The statements are equivalent. Let $A$ satisfy the upper condition and suppose $F$ is a closed set of $X$ such that $A \subseteq F$. If $F$ were not equal to $X$, consider the open set $O=X\setminus F$. Let $x \in O$. Then $x$ has a neighbourhood $O$ that does not contain a point of $A$. This contradicts the property we assumed of $A$. So $F = X$.

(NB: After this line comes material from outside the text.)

rev-vdW-DF2 run on Cu-substituted ZrSi2(021) (Si-terminated, one Si → Cu, site depth 0.4 Å), axes c < a < b, Cu relaxes off the site finished: Cu height above the topmost atoms of the clean surface = -2.18 Å, off-centre displacement of the copper atom = 1.77 Å, shortest Cu–Si distance = 2.25 Å, net charge on copper (Bader partitioning) = -0.74 e, maximum relaxation distance of any host atom = 0.27 Å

Conversely, suppose the only closed set containing $A$ is $X$: now let $x \in X$. If $x$ would have a neighbourhood not containing any points of $A$, then there would be an open set $O$ such that $x \in O$ and $ O \cap A = \emptyset$, or $A \subseteq X\setminus O$. But then $X\setminus O$ would be a closed set containing $A$ not equal to $X$, contrary to assumption. So no such $x$ can exist and the first property is shown.

Answer 2

Let $F$ be a closed set s.t. $A\subset F$. So, $X=\overline{A}\subset F$ and then $F=X.$ Conversely, let $X$ be the only closed set containing $A$. Then obviously $\overline{A}=X.$

Here I used the definition: $A$ is dense $\iff \overline{A}=X$. This is trivially equivalent to the first condition by the characterization of a closure.